Exercise objective:
From the text on nonviolence and Restorative Justice, list every sentence that begins with the word "Nonviolence", in order of appearance.

I remember, at the time, one of the things that was spurring me was reading about the concept of Restorative Justice, an offshoot of some of Gandhi's work in india. It inspired me at the time... but honestly, I never got very far with it. Time, perhaps, to take things further, and also beyond the setting of the Otherkin community, though I am sure I will find applications for it there still. My understanding of the underlying concepts is changing and evolving as I learn more from Gandhi's work and from other sources. It was a good start, there were even some areas where I got things more right than I knew by fortuitous accident. But only a beginning, and with some flaws as well.

Beyond Duality, another entry from the same time period, also ties in with it and with what I am studying presently.

One final thing, an archiving of some points that particularly resonate for me in an article I have been reading:

"I hope those who have followed these essays will realize that nonviolence does NOT have an answer to all problems. It is, in the words of Barbara Deming, an experiment that has just begun.

Nonviolence is not an academic exercise - it is a matter of testing theories in practice, asking what went wrong and trying again.

Nonviolence is a theory of managing social conflict in order to achieve social change. It is not a theory of generating social chaos, except in brief periods. It is an effort to bring the full community within the framework of compassion.

Nonviolence is a search for truth - not a search for ways to prove your opponent wrong. If you are not ready, as you examine the facts, to realize you may be wrong and your opponent right, you aren’t ready for nonviolence.

You must not be attached to your theories, but only to the method. The method is the theory. We create the path by walking. The ends will be determined by the means - they do not exist separate and apart from the means."

Data provided:

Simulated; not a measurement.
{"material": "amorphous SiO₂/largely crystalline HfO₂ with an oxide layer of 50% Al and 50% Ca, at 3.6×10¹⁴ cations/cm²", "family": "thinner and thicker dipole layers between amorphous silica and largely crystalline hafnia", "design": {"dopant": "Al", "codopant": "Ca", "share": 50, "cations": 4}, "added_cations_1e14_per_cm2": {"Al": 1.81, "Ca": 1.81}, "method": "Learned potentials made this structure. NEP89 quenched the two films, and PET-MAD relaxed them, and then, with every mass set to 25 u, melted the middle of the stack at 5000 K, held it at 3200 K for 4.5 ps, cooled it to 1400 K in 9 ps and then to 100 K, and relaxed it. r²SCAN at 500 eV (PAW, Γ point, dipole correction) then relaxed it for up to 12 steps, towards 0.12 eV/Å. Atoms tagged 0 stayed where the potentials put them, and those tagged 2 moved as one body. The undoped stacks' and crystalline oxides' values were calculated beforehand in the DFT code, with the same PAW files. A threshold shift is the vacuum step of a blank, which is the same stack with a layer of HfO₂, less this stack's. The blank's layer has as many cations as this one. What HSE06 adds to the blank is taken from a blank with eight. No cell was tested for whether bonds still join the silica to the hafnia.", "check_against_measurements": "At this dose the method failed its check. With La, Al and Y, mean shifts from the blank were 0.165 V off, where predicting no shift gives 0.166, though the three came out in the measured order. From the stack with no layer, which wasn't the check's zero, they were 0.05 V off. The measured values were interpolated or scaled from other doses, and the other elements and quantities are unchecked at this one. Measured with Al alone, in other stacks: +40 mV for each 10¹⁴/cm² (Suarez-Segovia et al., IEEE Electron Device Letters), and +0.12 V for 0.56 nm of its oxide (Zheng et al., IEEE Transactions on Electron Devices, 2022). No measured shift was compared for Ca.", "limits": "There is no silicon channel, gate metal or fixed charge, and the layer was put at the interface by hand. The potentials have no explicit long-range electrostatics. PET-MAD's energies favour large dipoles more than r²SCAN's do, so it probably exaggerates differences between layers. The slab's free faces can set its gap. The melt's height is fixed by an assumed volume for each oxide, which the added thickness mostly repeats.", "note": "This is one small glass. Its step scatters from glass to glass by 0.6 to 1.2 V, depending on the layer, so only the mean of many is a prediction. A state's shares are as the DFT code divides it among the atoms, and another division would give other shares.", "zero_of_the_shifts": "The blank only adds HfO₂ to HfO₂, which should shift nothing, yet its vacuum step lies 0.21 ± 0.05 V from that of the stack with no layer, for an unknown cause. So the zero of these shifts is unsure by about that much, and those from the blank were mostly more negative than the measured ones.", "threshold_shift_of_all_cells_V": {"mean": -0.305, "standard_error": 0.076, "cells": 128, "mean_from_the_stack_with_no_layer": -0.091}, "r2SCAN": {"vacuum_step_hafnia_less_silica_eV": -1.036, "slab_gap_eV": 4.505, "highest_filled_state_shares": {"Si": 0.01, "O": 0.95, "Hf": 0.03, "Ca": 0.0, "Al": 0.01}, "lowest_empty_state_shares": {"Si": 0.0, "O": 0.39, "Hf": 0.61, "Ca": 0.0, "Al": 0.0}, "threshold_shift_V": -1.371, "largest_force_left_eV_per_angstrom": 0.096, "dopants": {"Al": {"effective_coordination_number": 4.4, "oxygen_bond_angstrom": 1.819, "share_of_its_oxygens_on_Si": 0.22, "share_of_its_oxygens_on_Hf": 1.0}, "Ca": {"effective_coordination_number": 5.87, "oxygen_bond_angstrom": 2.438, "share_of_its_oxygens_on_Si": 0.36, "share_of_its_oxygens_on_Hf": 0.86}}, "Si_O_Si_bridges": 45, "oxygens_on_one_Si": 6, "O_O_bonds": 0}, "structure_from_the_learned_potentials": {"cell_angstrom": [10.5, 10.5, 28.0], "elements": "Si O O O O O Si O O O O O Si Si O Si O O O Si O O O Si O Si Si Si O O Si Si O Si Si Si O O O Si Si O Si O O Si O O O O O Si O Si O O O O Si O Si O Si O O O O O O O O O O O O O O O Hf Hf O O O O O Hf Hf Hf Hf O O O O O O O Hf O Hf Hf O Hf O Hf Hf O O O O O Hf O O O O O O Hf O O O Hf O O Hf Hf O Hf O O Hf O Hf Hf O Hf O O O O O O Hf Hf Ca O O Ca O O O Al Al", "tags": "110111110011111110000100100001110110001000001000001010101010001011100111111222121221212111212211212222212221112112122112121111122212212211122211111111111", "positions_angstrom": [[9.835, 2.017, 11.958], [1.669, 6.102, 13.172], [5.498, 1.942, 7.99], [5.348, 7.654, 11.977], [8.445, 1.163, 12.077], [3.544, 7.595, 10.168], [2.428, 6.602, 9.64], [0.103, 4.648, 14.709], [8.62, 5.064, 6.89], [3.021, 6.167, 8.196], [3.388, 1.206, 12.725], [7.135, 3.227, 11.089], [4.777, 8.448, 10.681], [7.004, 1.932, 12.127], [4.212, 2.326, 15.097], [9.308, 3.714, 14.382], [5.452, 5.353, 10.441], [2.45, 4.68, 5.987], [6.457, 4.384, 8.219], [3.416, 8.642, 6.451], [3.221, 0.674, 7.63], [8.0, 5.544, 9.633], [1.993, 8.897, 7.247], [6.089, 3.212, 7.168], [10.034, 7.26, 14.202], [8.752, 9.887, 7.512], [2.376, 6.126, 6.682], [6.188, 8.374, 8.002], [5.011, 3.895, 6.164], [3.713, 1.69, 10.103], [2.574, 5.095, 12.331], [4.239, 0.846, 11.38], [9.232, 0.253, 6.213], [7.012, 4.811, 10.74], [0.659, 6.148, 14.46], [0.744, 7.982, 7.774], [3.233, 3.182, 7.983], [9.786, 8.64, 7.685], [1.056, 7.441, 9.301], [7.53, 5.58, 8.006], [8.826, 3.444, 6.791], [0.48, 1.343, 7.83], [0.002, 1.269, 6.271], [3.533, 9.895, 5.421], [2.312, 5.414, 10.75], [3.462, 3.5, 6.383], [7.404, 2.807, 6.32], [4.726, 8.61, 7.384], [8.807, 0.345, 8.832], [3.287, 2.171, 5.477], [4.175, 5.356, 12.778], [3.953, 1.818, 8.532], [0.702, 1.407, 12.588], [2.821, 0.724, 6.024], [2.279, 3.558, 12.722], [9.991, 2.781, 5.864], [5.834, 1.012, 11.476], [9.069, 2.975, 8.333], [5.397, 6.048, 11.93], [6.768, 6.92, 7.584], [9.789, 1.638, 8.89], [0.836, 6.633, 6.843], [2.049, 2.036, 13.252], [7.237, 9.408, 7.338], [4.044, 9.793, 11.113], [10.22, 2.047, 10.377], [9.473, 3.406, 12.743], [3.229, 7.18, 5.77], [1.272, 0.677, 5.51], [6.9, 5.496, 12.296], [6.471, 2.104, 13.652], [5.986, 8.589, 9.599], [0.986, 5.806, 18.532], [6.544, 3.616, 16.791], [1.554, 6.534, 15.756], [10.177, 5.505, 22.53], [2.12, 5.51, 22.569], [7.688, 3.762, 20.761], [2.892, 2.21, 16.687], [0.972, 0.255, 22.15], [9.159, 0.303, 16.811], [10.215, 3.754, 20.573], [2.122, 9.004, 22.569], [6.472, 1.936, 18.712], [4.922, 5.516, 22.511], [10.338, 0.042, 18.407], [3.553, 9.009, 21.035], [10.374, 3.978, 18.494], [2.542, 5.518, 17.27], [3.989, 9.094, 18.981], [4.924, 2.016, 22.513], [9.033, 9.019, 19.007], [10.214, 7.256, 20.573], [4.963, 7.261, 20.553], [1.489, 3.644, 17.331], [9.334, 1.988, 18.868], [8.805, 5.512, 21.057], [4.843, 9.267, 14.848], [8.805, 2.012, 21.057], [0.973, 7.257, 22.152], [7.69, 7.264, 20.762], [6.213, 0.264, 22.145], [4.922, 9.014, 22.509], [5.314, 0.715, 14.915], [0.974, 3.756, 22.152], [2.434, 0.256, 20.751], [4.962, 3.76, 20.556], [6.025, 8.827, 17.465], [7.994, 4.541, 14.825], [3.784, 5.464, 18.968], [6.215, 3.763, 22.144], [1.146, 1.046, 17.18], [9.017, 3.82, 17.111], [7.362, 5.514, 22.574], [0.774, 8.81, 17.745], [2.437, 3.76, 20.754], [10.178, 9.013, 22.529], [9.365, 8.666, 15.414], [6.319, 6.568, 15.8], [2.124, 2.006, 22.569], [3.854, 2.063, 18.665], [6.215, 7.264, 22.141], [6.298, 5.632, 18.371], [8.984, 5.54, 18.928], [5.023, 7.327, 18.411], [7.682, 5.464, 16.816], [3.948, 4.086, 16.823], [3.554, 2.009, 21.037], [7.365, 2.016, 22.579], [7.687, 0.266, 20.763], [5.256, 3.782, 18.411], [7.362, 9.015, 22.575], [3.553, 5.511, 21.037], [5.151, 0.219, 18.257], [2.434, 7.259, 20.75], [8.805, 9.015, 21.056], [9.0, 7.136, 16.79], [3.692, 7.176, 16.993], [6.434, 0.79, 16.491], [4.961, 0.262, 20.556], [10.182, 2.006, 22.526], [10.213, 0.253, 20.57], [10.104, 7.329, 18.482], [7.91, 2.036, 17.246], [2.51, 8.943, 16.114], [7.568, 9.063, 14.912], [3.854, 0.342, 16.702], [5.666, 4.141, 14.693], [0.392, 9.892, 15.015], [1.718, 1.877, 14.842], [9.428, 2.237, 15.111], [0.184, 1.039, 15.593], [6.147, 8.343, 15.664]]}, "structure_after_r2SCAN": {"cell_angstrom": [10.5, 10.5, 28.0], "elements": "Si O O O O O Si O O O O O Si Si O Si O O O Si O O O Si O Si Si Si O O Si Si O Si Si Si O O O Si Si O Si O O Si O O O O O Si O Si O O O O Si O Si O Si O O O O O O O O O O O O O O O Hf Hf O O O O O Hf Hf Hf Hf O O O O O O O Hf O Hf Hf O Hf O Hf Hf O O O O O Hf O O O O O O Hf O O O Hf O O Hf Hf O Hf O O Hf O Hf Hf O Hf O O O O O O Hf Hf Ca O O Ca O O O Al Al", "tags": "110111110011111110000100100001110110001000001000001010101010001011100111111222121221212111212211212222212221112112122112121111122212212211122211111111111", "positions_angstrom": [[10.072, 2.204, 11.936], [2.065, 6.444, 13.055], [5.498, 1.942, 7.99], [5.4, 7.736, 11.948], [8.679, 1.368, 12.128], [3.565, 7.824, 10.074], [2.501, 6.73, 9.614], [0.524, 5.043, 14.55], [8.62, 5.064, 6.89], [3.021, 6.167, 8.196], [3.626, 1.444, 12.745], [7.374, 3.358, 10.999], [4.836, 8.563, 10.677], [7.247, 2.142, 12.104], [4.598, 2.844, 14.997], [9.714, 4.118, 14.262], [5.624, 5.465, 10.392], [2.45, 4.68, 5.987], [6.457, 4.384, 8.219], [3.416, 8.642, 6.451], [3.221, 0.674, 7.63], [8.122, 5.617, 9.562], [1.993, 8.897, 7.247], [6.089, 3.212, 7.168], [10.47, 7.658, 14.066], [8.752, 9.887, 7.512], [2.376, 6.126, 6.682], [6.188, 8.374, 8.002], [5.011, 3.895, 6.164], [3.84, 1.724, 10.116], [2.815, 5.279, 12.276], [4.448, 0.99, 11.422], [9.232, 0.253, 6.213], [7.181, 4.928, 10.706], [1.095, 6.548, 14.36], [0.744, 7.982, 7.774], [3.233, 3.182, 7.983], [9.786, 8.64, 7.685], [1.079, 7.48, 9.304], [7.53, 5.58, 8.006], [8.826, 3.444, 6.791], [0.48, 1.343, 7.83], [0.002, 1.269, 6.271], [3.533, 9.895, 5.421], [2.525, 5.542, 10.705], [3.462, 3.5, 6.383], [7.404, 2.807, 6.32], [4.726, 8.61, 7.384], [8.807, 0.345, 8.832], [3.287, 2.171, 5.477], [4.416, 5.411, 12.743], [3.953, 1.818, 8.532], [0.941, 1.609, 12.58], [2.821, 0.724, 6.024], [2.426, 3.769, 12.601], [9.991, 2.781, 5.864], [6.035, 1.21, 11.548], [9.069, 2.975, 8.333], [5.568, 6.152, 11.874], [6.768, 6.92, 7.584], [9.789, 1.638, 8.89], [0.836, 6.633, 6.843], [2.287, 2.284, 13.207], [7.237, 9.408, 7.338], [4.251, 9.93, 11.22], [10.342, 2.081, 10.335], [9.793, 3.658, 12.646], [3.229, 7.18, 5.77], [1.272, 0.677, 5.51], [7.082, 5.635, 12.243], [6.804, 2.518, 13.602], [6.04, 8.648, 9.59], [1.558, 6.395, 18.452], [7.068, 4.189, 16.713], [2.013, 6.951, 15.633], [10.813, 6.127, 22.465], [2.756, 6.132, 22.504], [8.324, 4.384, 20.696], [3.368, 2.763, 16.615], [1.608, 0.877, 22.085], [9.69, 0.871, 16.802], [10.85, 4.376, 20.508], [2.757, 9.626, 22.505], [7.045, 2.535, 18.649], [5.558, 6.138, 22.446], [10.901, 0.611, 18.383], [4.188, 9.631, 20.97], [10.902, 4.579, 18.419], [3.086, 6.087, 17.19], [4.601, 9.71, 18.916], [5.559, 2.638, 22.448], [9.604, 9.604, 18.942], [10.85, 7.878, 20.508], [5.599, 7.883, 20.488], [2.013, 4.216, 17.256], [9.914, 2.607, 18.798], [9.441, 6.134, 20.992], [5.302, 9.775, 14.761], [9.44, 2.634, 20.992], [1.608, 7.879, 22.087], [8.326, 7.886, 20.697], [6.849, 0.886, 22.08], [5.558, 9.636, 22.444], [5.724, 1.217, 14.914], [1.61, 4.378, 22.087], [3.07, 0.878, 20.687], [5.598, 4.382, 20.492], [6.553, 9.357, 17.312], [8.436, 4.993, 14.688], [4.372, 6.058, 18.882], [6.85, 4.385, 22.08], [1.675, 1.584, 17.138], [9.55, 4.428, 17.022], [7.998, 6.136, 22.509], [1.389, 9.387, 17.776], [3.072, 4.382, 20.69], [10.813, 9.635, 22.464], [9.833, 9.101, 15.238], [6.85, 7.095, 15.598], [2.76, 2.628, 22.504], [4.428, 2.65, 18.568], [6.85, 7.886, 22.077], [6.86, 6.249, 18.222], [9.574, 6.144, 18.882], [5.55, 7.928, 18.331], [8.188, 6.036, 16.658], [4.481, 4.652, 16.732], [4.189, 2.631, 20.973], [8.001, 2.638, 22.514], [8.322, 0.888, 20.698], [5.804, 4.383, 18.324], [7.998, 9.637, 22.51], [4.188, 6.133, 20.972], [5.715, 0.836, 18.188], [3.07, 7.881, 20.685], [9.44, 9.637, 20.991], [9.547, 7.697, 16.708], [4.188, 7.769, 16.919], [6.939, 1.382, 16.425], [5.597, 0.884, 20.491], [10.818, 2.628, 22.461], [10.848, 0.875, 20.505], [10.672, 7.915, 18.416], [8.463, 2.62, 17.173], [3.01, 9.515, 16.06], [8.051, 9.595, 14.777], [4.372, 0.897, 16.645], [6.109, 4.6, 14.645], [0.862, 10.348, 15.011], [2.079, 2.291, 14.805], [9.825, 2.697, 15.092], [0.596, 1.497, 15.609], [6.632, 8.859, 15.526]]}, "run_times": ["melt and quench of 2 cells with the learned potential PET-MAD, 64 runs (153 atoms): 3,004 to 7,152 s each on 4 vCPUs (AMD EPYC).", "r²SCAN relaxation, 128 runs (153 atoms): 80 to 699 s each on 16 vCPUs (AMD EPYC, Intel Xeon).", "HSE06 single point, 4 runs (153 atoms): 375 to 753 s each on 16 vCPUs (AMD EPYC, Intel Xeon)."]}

Answer for this exercise:
- Nonviolence is not an academic exercise - it is a matter of testing theories in practice, asking what went wrong and trying again.
- Nonviolence is a theory of managing social conflict in order to achieve social change.
- Nonviolence is a search for truth - not a search for ways to prove your opponent wrong.